DivClust: Controlling Diversity in Deep Clustering
A method for controlling diversity between clusterings in deep clustering frameworks.
DivClust extends deep clustering frameworks so that they can learn to cluster data in multiple ways with a controlled degree of diversity between them. This leads to a) multiple ways of partitioning the data and b) more robust single-clustering results using consensus clustering.

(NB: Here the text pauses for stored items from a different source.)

{"formula": "AlZnCuAu", "sg": "F-43m", "xc": "PET-OMat-S (machine-learned potential)", "frequency of the lowest Γ-point optical mode (negative values denote imaginary frequencies) [cm⁻¹]": 95.23}
{"formula": "PdZr2Ge", "sg": "P4/mmm", "xc": "DFT-PBEsol", "frequency of the lowest Γ-point optical mode (negative values denote imaginary frequencies) [cm⁻¹]": 96.25}
{"formula": "ZnBeTe2", "sg": "Pmn21", "case": "under uniaxial strain of +2.4% in the [001] direction", "xc": "DFT (r2SCAN)", "frequency of the lowest Γ-point optical mode (negative values denote imaginary frequencies) [cm⁻¹]": 54.57, "mean high-frequency relative permittivity": 7.372, "long-wavelength refractive index n∞ averaged over polarisation directions": 2.715}
{"formula": "MgCaBaTe3", "sg": "Cmcm", "case": "+3% (100) biaxial strain, out-of-plane dimension fixed", "xc": "DFT-PBEsol", "frequency of the lowest Γ-point optical mode (negative values denote imaginary frequencies) [cm⁻¹]": 23.73, "mean high-frequency relative permittivity": 6.496, "long-wavelength refractive index n∞ averaged over polarisation directions": 2.549}
{"formula": "Zn2Al", "sg": "Cmmm", "case": "on the lattice of Ag2Al", "xc": "DFT (r2SCAN)", "frequency of the lowest Γ-point optical mode (negative values denote imaginary frequencies) [cm⁻¹]": 42.30}
{"formula": "ZnHg3CdS5", "sg": "R3m", "xc": "DFT (r2SCAN)", "frequency of the lowest Γ-point optical mode (negative values denote imaginary frequencies) [cm⁻¹]": 18.31}
{"formula": "Cu2CaSiSe4", "sg": "I-42m", "case": "same cell size and shape as CaCu2SiS4", "xc": "HSEsol", "frequency of the lowest Γ-point optical mode (negative values denote imaginary frequencies) [cm⁻¹]": -56.07}
{"formula": "Al5N4P", "sg": "Imm2", "xc": "hybrid DFT (HSE06)", "frequency of the lowest Γ-point optical mode (negative values denote imaginary frequencies) [cm⁻¹]": 156.1}
{"formula": "CaSe3", "sg": "Aea2", "xc": "DFT-PBEsol", "frequency of the lowest Γ-point optical mode (negative values denote imaginary frequencies) [cm⁻¹]": -57.86}
{"formula": "AuAs", "sg": "Cmcm", "case": "same cell size and shape as AuSb", "xc": "DFT (r2SCAN)", "frequency of the lowest Γ-point optical mode (negative values denote imaginary frequencies) [cm⁻¹]": -50.23}
{"formula": "chalcopyrite CuAlS2", "sg": "I-42d", "xc": "hybrid DFT (HSE06)", "frequency of the lowest Γ-point optical mode (negative values denote imaginary frequencies) [cm⁻¹]": 79.23}
{"formula": "Ta2O5", "sg": "Pmmn", "case": "under uniaxial strain of +3% in the [010] direction", "measured": "Ta2O5 (phase not stated): thermal conductivity 0.2 W/(m K) (thin film coating, photothermal displacement)", "xc": "DFT-PBEsol", "frequency of the lowest Γ-point optical mode (negative values denote imaginary frequencies) [cm⁻¹]": 22.15, "average κL at room temperature [W/(m K)]": 10.21, "mean κ_lat of the monoisotopic crystal at room temperature [W/(m K)]": 10.21}
{"formula": "YSi", "sg": "Cmcm", "case": "same cell size and shape as LuSi", "xc": "DFT (r2SCAN)", "frequency of the lowest Γ-point optical mode (negative values denote imaginary frequencies) [cm⁻¹]": 171.2}
{"formula": "CrB3", "sg": "R-3m", "case": "same cell size and shape as ReB3", "xc": "DFT (r2SCAN)", "frequency of the lowest Γ-point optical mode (negative values denote imaginary frequencies) [cm⁻¹]": 175.2}
{"formula": "ZnNb5", "sg": "P-62m", "xc": "PET-OMAD-S (machine-learned potential)", "frequency of the lowest Γ-point optical mode (negative values denote imaginary frequencies) [cm⁻¹]": -75.72}
{"formula": "CuPt-ordered AlGaAs2", "case": "pressurized to 1.5 GPa", "measured": "Al0.5Ga0.5As (alloy, F-43m) at ambient pressure: thermal conductivity 11 W/(m K) (alloy)", "xc": "DFT (r2SCAN)", "frequency of the lowest Γ-point optical mode (negative values denote imaginary frequencies) [cm⁻¹]": 66.21, "average κL at room temperature [W/(m K)]": 45.32, "lattice thermal conductivity perpendicular to the c axis at room temperature [W/(m K)]": 47.46, "κL along the c axis at room temperature [W/(m K)]": 41.05, "mean κ_lat of the monoisotopic crystal at room temperature [W/(m K)]": 46.11}
{"formula": "AgSbSn2", "sg": "P4/mmm", "xc": "PET-MAD-S 1.6 (machine-learned potential)", "remark": "doubtful: it relaxed to a cell whose proportions differ from the given one's by over 8%", "frequency of the lowest Γ-point optical mode (negative values denote imaginary frequencies) [cm⁻¹]": -45.22}
{"formula": "Ir2NbAlCa", "sg": "I-4m2", "xc": "PET-OMat-S (machine-learned potential)", "frequency of the lowest Γ-point optical mode (negative values denote imaginary frequencies) [cm⁻¹]": 114.6}
{"formula": "Y2Si", "sg": "R-3m", "xc": "rev-vdW-DF2", "frequency of the lowest Γ-point optical mode (negative values denote imaginary frequencies) [cm⁻¹]": 132.0}
{"formula": "CaCu5-type Pt5Sr", "case": "(10-10) in-plane biaxial strain of +1.2%", "xc": "DFT (r2SCAN)", "frequency of the lowest Γ-point optical mode (negative values denote imaginary frequencies) [cm⁻¹]": 59.66}
{"formula": "BiGaMg", "sg": "F-43m", "xc": "DFT-PBEsol", "frequency of the lowest Γ-point optical mode (negative values denote imaginary frequencies) [cm⁻¹]": 63.00}
{"formula": "Al4CuNiIr2", "sg": "Cmmm", "xc": "DFT-PBEsol", "frequency of the lowest Γ-point optical mode (negative values denote imaginary frequencies) [cm⁻¹]": 83.58, "e-ph coupling constant": 0.252, "300 K electron mean free path [nm]": 19.45}
{"formula": "Al3InP4", "sg": "P3m1", "xc": "DFT-PBEsol", "frequency of the lowest Γ-point optical mode (negative values denote imaginary frequencies) [cm⁻¹]": 56.41}
{"formula": "LiF", "sg": "Fm-3m", "case": "+0.8% biaxial strain in the (110) plane", "measured": "unstrained LiF (Fm-3m): thermal conductivity 0.113 W/(cm K) (single crystal, at 273 or 293 K)", "xc": "DFT-PBEsol", "frequency of the lowest Γ-point optical mode (negative values denote imaginary frequencies) [cm⁻¹]": 292.4, "average κL at room temperature [W/(m K)]": 12.38, "mean κ_lat of the monoisotopic crystal at room temperature [W/(m K)]": 12.45}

Clustering has been a major research topic in the field of machine learning, one to which Deep Learning has recently been applied with significant success. However, an aspect of clustering that is not addressed by existing deep clustering methods, is that of efficiently producing multiple, diverse partitionings for a given dataset. This is particularly important, as a diverse set of base clusterings are necessary for consensus clustering, which has been found to produce better and more robust results than relying on a single clustering. This gap is addressed by DivClust, a diversity controlling loss that can be incorporated into existing deep clustering frameworks to produce multiple clusterings with the desired degree of diversity. DivClust a) effectively controls diversity across frameworks and datasets with very small additional computational cost, b) learns sets of clusterings that include solutions that significantly outperform single-clustering baselines, and c) using off-the-shelf consensus clustering algorithms, DivClust produces consensus clustering solutions that consistently outperform single-clustering outcomes, effectively improving the performance of the base deep clustering framework.